→ **WHAT YOU HAVE TO DO**: For the data below, restate word for word only the lines from the line containing "## InGaAl2S5O (space" through the line containing "Q: What does r²SCAN give for Al2GaGeLa2", both ends included.

--- DATASET ---

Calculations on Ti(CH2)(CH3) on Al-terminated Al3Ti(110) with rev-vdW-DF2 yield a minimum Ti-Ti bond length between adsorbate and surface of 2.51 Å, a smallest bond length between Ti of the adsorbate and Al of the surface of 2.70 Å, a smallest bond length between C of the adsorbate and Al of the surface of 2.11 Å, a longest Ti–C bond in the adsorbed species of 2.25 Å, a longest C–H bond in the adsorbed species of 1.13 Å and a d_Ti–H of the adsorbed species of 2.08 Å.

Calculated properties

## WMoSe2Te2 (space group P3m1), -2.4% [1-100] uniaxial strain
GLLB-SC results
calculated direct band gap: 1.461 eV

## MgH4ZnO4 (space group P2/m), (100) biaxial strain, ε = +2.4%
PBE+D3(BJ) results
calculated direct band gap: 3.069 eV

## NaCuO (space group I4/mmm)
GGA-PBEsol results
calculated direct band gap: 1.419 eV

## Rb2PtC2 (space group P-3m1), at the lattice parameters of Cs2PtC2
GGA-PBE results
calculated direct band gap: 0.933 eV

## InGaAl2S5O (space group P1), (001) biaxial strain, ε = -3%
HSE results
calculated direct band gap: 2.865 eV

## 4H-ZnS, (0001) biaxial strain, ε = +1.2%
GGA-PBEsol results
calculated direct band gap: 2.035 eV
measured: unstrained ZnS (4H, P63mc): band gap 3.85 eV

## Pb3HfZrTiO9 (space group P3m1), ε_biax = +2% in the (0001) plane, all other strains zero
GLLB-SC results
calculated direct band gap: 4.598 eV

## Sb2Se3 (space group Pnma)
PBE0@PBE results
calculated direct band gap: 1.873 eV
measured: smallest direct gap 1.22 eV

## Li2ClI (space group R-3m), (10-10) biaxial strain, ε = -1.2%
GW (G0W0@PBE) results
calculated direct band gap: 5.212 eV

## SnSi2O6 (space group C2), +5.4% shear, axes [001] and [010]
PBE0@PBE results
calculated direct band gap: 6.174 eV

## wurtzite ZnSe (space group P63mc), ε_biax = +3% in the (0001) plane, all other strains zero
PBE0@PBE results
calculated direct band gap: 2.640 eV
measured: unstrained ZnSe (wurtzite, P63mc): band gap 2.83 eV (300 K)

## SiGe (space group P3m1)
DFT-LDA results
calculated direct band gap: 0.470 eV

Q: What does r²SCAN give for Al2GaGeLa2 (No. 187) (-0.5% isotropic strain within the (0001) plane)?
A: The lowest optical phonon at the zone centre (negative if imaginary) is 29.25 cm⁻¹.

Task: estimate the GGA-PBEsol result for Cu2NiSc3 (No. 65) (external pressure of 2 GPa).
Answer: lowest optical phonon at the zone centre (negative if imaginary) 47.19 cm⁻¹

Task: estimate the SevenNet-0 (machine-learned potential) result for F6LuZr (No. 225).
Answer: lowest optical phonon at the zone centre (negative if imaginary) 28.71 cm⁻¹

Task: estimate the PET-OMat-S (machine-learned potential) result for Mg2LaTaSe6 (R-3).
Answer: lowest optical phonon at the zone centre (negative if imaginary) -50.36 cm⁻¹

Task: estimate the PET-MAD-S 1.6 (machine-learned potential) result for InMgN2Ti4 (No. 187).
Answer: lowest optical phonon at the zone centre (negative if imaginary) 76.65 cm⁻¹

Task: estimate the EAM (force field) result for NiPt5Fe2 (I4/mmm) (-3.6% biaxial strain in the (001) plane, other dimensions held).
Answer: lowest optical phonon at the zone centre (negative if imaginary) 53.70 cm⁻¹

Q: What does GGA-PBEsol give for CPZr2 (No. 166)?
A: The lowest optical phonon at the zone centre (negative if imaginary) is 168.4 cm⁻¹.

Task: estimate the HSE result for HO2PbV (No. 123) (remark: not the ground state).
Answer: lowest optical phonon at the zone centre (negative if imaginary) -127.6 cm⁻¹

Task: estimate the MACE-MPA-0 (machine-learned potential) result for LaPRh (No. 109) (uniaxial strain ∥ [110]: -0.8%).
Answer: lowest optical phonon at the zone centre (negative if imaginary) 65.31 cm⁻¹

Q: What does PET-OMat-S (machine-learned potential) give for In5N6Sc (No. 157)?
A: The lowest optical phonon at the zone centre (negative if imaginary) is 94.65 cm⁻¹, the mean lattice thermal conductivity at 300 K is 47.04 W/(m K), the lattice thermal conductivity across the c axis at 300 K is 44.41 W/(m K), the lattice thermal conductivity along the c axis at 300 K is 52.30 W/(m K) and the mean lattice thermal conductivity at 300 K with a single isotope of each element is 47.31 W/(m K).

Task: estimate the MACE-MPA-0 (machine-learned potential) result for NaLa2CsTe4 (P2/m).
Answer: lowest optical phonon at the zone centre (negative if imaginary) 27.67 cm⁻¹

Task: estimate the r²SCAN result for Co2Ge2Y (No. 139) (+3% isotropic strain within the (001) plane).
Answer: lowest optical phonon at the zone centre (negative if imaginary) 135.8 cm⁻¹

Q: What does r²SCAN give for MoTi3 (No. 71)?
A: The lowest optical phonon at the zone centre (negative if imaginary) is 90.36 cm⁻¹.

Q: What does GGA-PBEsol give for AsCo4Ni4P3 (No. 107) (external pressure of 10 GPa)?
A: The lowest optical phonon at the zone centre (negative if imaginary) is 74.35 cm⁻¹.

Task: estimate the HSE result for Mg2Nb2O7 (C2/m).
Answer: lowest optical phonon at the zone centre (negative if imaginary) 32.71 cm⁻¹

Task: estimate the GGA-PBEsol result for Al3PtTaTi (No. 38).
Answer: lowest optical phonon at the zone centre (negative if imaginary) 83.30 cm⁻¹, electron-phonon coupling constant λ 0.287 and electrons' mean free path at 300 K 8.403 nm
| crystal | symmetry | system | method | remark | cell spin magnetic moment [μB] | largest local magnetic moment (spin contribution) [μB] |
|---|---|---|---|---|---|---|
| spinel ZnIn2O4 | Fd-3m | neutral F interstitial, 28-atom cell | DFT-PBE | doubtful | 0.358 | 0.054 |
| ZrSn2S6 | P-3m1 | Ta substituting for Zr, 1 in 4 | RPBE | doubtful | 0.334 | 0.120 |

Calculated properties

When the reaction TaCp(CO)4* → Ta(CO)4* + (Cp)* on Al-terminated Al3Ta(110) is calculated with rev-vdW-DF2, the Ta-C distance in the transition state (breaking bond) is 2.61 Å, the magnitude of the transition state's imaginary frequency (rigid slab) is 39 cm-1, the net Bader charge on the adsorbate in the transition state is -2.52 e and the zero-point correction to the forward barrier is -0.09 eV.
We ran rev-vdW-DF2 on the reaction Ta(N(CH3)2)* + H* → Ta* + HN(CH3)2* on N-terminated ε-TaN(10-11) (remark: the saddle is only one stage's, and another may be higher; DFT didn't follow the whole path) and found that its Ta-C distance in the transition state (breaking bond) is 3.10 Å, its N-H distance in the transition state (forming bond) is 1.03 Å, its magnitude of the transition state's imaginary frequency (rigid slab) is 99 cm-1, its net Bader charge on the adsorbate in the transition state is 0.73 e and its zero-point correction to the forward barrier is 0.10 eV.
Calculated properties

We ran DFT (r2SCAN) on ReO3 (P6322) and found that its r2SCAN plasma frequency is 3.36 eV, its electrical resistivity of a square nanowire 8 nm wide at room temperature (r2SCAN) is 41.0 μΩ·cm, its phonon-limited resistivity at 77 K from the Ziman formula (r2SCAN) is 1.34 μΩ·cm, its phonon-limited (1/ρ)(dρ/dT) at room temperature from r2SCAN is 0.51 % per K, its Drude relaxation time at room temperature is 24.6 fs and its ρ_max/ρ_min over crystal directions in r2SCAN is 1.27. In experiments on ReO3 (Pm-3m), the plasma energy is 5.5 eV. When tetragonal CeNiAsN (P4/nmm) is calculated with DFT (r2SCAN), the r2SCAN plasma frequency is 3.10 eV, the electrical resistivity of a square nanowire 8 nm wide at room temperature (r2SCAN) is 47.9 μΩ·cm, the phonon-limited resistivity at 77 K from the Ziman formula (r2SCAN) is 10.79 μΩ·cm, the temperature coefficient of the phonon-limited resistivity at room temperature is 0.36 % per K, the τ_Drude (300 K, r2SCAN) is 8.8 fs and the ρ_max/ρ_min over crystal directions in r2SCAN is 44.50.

---

→ **WRITTEN RESPONSE**:
## InGaAl2S5O (space group P1), (001) biaxial strain, ε = -3%
HSE results
calculated direct band gap: 2.865 eV

## 4H-ZnS, (0001) biaxial strain, ε = +1.2%
GGA-PBEsol results
calculated direct band gap: 2.035 eV
measured: unstrained ZnS (4H, P63mc): band gap 3.85 eV

## Pb3HfZrTiO9 (space group P3m1), ε_biax = +2% in the (0001) plane, all other strains zero
GLLB-SC results
calculated direct band gap: 4.598 eV

## Sb2Se3 (space group Pnma)
PBE0@PBE results
calculated direct band gap: 1.873 eV
measured: smallest direct gap 1.22 eV

## Li2ClI (space group R-3m), (10-10) biaxial strain, ε = -1.2%
GW (G0W0@PBE) results
calculated direct band gap: 5.212 eV

## SnSi2O6 (space group C2), +5.4% shear, axes [001] and [010]
PBE0@PBE results
calculated direct band gap: 6.174 eV

## wurtzite ZnSe (space group P63mc), ε_biax = +3% in the (0001) plane, all other strains zero
PBE0@PBE results
calculated direct band gap: 2.640 eV
measured: unstrained ZnSe (wurtzite, P63mc): band gap 2.83 eV (300 K)

## SiGe (space group P3m1)
DFT-LDA results
calculated direct band gap: 0.470 eV

Q: What does r²SCAN give for Al2GaGeLa2 (No. 187) (-0.5% isotropic strain within the (0001) plane)?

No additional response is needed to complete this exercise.